For her solo return in 2014, former Distillers front woman Brody Dalle released a visceral single entitled Meet the Foetus / Oh the Joy featuring Emily Kokal of Warpaint and Shirley Manson of Garbage.
The track is the lead single from her solo debut Diploid Love; “diploid” meaning a cell with paired chromosomes, one from each parent.
Foo Fighters - Miracle
Begging for sweet relief / A blessing in disguise / Dying behind these tired eyes / I’ve been losing sleep.
It’s not just mothers who face a harsh reality check upon the birth of their child, fathers also find themselves disorientated by their lives turning upside down, and the desperation that comes with sleep deprivation. Foo Fighters express such a feeling in Miracle, taken from their 2006 fifth album In Your Honor.
Ed Sheeran - Small Bump
'Cause you were just a small bump unborn / For four months then torn from life / Maybe you were needed up there / But we're still unaware as why.

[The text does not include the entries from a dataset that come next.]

Computed values

Crystal	Symmetry	Functional	Remark	Formation energy [eV/atom]
LiNiH3	Pm-3m, no. 221	MS1	-	-0.25
HfAsSb	P4/nmm	PBEsol	-	-0.45
Ag3NbS2TeSe	Cm, no. 8	PET-OMat-S (machine-learned potential)	-	-0.44
HfW2VC4	P4/mmm, no. 123	r²SCAN+SOC	-	-0.29
IrPdMg2	Fm-3m	RPA@r²SCAN	-	-0.51
TaCuSi2	P4/nmm, no. 129	HSE06	-	-0.40
AgHgPO4	Pc, no. 7	LDA	doubtful: it includes the strain energy of another functional's geometry	-1.45
CaY2F8	C2/m	SevenNet-0 (machine-learned potential)	-	-3.99
BaNa2La	P4/mmm	MS1	-	0.21
ZnCu4S4Te	I-4, no. 82	r²SCAN	-	-0.36
Sc9HfZr2	Immm, no. 71	vdW-DF-C09	doubtful: it includes the strain energy of another functional's geometry	0.05
Ti3VRh2Pt2	Fmmm, no. 69	r²SCAN+SOC	not the ground state; doubtful: it includes the strain energy of another functional's geometry	-0.77
Ta2HfAsP2	Amm2, no. 38	r²SCAN	-	-0.94
Li2CaThTe4	P2/m, no. 10	r²SCAN+SOC	-	-1.45
La2Ni8AlSi	Immm, no. 71	r²SCAN	-	-0.46
AuAsS2	P-1	PBEsol	-	-0.04
Ge2SnSi5	Cm, no. 8	MACE-MPA-0 (machine-learned potential)	-	0.16
Na3InP2O8	C2/m, no. 12	r²SCAN	-	-2.38
Pd6AgAu3Sn2	Cm, no. 8	HSE06	-	-0.43
Co9Ni2Ir	P-62m, no. 189	r²SCAN+rVV10	-	-0.02
Co2AlGe2	P-3m1, no. 164	RPA@r²SCAN	-	-0.21
CsO4Br	F-43m, no. 216	r²SCAN	doubtful: two programs disagree under PBEsol	-0.46
CaYS2	P4/mmm	r²SCAN	-	-2.35
Zn4TaNbN6	C2, no. 5	r²SCAN+rVV10	-	-0.66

This heart-wrenching track describes the hopes and dreams a person has in early pregnancy, only for those to be snatched away in an instant after a miscarriage. Such a common occurrence, and there’s a different kind of grief attached to such a tragedy.
Whilst he doesn’t speak from personal experience here, Ed Sheeran’s track from his debut album + (Plus) was influenced by a friend of his who went through it.
Sandi Thom - Tightrope
So scared / Don’t know where to begin / This fear has settled in / Tell me / Couple of weeks and it will finally fade / So why am I still so afraid?
Best known for her 2006 number one debut single I Wish I Was a Punk Rocker (With Flowers in My Hair), Sandi Thom later wrote a poignant single about her experiences with the hell that is post-natal depression.
Tightrope was a self-released single from 2017, released in conjunction with Mother’s Day and it’s one of the most authentic tracks we’ve ever heard that deals directly with post-natal depression: the fear, the crushing responsibility and the worry that you’ll never be good enough.
Brandi Carlile - The Mother
The first things that she took from me were selfishness and sleep / She broke a thousand heirlooms I was never meant to keep / She filled my life with color, cancelled plans and trashed my car / But none of that is ever who we are.
A lot of this track is your usual blissful parenthood spiel, but there are certain lyrics that do make you nod your head in exasperated agreement. Brandi Carlile wrote The Mother as part of her Grammy-winning 2018 album By the Way, I Forgive You.